Historically, it was drummed into the ears of thousands of pupils and students who turned out at the Tiko ceremonial ground that the Tiko Monument also traces the history of the Youth Day generally celebrated in Cameroon every 11 February as an emanation of the then West Cameroon. The Ministry of Youth Affairs and Civic Education has used their 50th anniversary publication to explain that “Originally known as The Youth Day, the youth festival which was celebrated in the then Western Cameroon has become a national institution after the reunification of the French-speaking and the English-speaking parts of Cameroon following the 11 February, 1961 referendum”.

Socially, the red-carpet honour to the youth this year as echoed from government quarters calls for a radical change of mentality to shun vices such as laziness, corruption, theft, prostitution, cyber criminality, alcoholism, drug addiction, fey mania, and give room for responsibility, honesty, creativity, hard work, and productivity. The Minister was particularly happy with the Tiko youth President, Esendege Fidelis Fonjock, who restated the needs of the youth and pledged total commitment to State institutions.

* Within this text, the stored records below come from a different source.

When FeNiP (P-62m) is calculated with r²SCAN, the Fe 3d PDOS at E_F (states/eV/Fe atom) is 0.80, the Ni 3d PDOS at E_F (states/eV/Ni atom) is 0.39 and the P 3p PDOS at E_F (states/eV/P atom) is 0.17.
When La4IrPtAg2 (P2/m) is calculated with r²SCAN, the E_f is -0.64 eV atom⁻¹.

* LaPdGa2Al4 [P4/mmm], neutral Ga-on-Al antisite, 32-atom cell, from the pure elements: PBEsol (remark: doubtful) defect formation energy 0.1 eV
Computed values

a-InGaZnO4 at a low density of 5.53 g/cm³, Zn atom (bonded to 5 O; 3.47 Å from the defect) at interstitial H (charge -1; as H on metal; nearest metals Zn at 1.8 Å, In at 1.9 Å, Zn at 2.5 Å, Ga at 2.8 Å and In at 3.1 Å) by LAK on r²SCAN geometries (remark: such values missed their lab check; a learned potential made the glass; usually not the lowest form at this charge) → ⁶⁷Zn quadrupole coupling constant (C_Q) -14.9 MHz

The time testing monument in Tiko was accompanied by foodstuff and agricultural tools for youth groups and which material the Minister personally dished out to mark the launching of the golden jubilee of Cameroon Youth Day in Tiko, gateway into the South West Region, one of the two English-speaking Regions of the Country. Coming this far, the Minister explained, was to communion with the melting pot of Cameroon youthful population of all classes also known to be peaceful in strict national integration. The Tiko Mayor, Moukondo Daniel Ngande, rejoiced that history was coming home the event was a big honour for Tiko. Governor Bernard Okalia Bilai and the Deputy Director of the National Civic Service Agency for Participation in Development, Esua John Enow, accompanied Minister Foutsou throughout his two-day stay in the South West Region including the Buea Prisons where food items were also donated.